French early 20th century Louis XV Rocaille style ormolu-mounted veneer inlaid Grand Display Stand after the model by François Linke
Ref#ST-1712-B | Description
A splendid French early 20th century Louis XV Rocaille style ormolu-mounted veneer inlaid grand Royal Vitrine Stand after the model by François Linke, Paris;
Surmounted with a moulded marble top above a concave section ornamented with a fascinating acanthus C scrollworks and blossoming acanthus leaves medallion, all above tapering sides with three convex molded glazed panels framed with sensational ormolu foliate fillet; each corner is exceptionally adorned with impressive richly chased foliate chutes mounts with scrolling C acanthus leaves, shells and crossing bands in a striking satin and burnished finish elongated with fine leafy trims to the legs and connected with suspending festooned foliate shell mounts, with one door houses two glass shelves having velvet tufted upholstered back and ormolu foliate keyhole escutcheon;
The magnificent piece stands on tapering splayed legs and terminating in wrap around scrolled acanthus sabots. The curved bottom contour with foliate ormolu filet and mounted with richly chiseled foliate and waterfalls ormolu mounts.
H:153 x W:54 x D:46cm
Louis XV Style | Rocaille Style | François Linke
Francois Linke (1855-1946) was arguably the leading Parisian cabinetmaker of the Belle Epoque the glittering age of fashionable French society, whose influence was felt throughout the world.

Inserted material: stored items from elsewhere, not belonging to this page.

How well do first-principles methods describe GdFeO3 (Pnma)?

### Density
| source | value | notes |
|---|---|---|
| r2SCAN meta-GGA | 7.56 g/cm³ | calculated |
| DFT (PBE) | 7.42 g/cm³ | calculated |
| r2SCAN+U | 7.51 g/cm³ | calculated |
| expt. | 7.531 g/cm³ | perovskite, from unit-cell volume |
| expt. | 7.52 g/cm³ | orthorhombic perovskite |

### Volume
| source | value | notes |
|---|---|---|
| PBE0 | 11.49 Å³/atom | calculated |
| r2SCAN meta-GGA | 11.47 Å³/atom | calculated |
| revPBE+D3 | 11.5 Å³/atom | calculated |
| DFT-LDA | 10.01 Å³/atom | calculated |
| DFT (PBE) | 11.69 Å³/atom | calculated |
| vdW-DF2 | 12.47 Å³/atom | calculated |
| r2SCAN+rVV10 | 11.36 Å³/atom | calculated |
| r2SCANh | 11.43 Å³/atom | calculated |
| PBEsol, at 300 K with vibrations, on the crystal relaxed again in that | 11.33 Å³/atom | calculated |
| DFT (PBEsol) | 11.2 Å³/atom | calculated |
| RPBE | 12.05 Å³/atom | calculated |
| r2SCAN+U | 11.54 Å³/atom | calculated |
| HSE06 hybrid DFT | 11.48 Å³/atom | calculated |
| optB88-vdW | 11.57 Å³/atom | calculated |
| expt. | 11.50 Å³/atom | diffraction |

### Net moment
| source | value | notes |
|---|---|---|
| DFT-LDA | 0.2 μB/atom | calculated |
| DFT (PBE) | 0 μB/atom | calculated |
| r2SCAN+U | 0 μB/atom | calculated |
| r2SCAN meta-GGA | 0 μB/atom | calculated |
| PBE+U | 0 μB/atom | calculated |
| expt. | 0.0098 μB | saturation moment per atom, orthoferrite, in a saturating field, weak ferromagnetic moment of canted antiferromagnet |

### Highest zone-center phonon (calculated without LO-TO splitting)
| source | value | notes |
|---|---|---|
| r2SCAN+D4 | 631 cm⁻¹ | calculated |
| r2SCAN+D3 | 634 cm⁻¹ | calculated |
| LAK | 630 cm⁻¹ | calculated |
| r2SCANh | 662 cm⁻¹ | calculated |
| DFT-LDA | 630 cm⁻¹ | calculated |
| DFT (PBE) | 542 cm⁻¹ | calculated |
| r2SCAN+U | 649 cm⁻¹ | calculated |
| PBE0 | 667 cm⁻¹ | calculated |
| revPBE | 534 cm⁻¹ | calculated |
| HSE06 hybrid DFT | 665 cm⁻¹ | calculated |
| PBE+U | 596 cm⁻¹ | calculated |
| r2SCAN meta-GGA | 626 cm⁻¹ | calculated |
| DFT (PBEsol) | 558 cm⁻¹ | calculated |
| PBE+D3 | 557 cm⁻¹ | calculated |
| expt. | 640.5 cm⁻¹ | powder, 80 K, Raman |

### Band gap
| source | value | notes |
|---|---|---|
| DFT (PBEsol) | 0.40 eV | calculated |
| vdW-DF2 | 0.38 eV | calculated |
| PBE0 | 4.40 eV | calculated |
| HSE06+D3 | 3.63 eV | calculated |
| optB88-vdW | 0.54 eV | calculated |
| DFT (PBE) | 0.61 eV | calculated |
| r2SCAN0 | 5.13 eV | calculated |
| r2SCAN meta-GGA | 1.67 eV | calculated |
| BEEF-vdW | 0.86 eV | calculated |
| PBE+D3 | 0.57 eV | calculated |
| DFT-LDA | 0.00 eV | calculated |
| B3LYP | 3.54 eV | calculated |
| HSE06 hybrid DFT | 3.63 eV | calculated |
| rev-vdW-DF2 | 0.51 eV | calculated |
| expt. | 2.18 eV | powder, UV-vis diffuse reflectance |
| expt. | 2.21 eV | powder, UV-vis absorption |

### Formation energy
| source | value | notes |
|---|---|---|
| HSE06 hybrid DFT | -2.701 eV/atom | calculated |
| RPBE | -2.227 eV/atom | calculated |
| HSEsol | -2.784 eV/atom | calculated |
| r2SCAN+rVV10 | -2.821 eV/atom | calculated |
| BLYP | -2.491 eV/atom | calculated |
| PBE0 | -2.716 eV/atom | calculated |
| r2SCANh | -2.839 eV/atom | calculated |
| DFT (PBE) | -2.377 eV/atom | calculated |
| DFT-LDA | -2.689 eV/atom | calculated |
| r2SCAN meta-GGA | -2.756 eV/atom | calculated |
| PBE+U | -2.832 eV/atom | calculated |
| BEEF-vdW | -2.437 eV/atom | calculated |
| DFT (PBEsol) | -2.448 eV/atom | calculated |
| revPBE | -2.236 eV/atom | calculated |
| expt. | -1370 kJ/mol, or -2.83 eV/atom | formation enthalpy, compiled experimental thermochemistry |
| expt. | -1360 kJ/mol, or -2.82 eV/atom | formation enthalpy, 298.15 K, solid-state electrochemical cells and DSC |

MoSi2-type FeAl2 (I4/mmm): theory against experiment

Lattice constant a. Measurements give 3.031 Å (powder XRD). Calculations give 2.966 Å with r2SCAN meta-GGA and 2.971 Å with DFT (PBEsol).

Lattice constant c. In the lab it is 8.496 Å (powder XRD). Calculations give 8.472 Å with r2SCAN meta-GGA and 8.478 Å with DFT (PBEsol).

Determined to outshine the competition at the Exhibition, Linke had set about creating the most ambitious pieces he could envisage, and more extravagant than had ever been displayed before. The items he exhibited marked a transition from the historicist interpretation of Louis XV and Louis XVI styles, an interpretation that was the mainstay of his nearest rivals, to something startlingly new and vital in its immediacy. Together with Leon Message he developed a new style for the 1900 Exhibition that paid homage to the Louis XV rococo in the fluidity of its approach, but an approach fused with the lively flowing lines of the contemporary and progressive 'art nouveau'.
This risky endeavour was a resounding success, and with his reputation established, La Maison Linke became the pre-eminent furniture house until outset of the Second World War. The technical brilliance of his work and the artistic change that it represented was never to be repeated. His showrooms expanded into prestigious premises in Paris, in the Place Vendome as well as the Faubourg St. Antoine where his workshop had been established. He embarked on many important commissions in the years up to the outbreak of the First World War, making and designing furniture for leading international industrialists and bankers.
After the 1914-1918 World War, Linke undertook the extraordinary commission to furnish the Ras al-Tin Palace in Alexandria for King Fuad of Egypt, possibly the largest single furniture commission ever conceived, eclipsing even Versailles. Linke flourished and remained active until the middle years of the 1930s and died in 1946.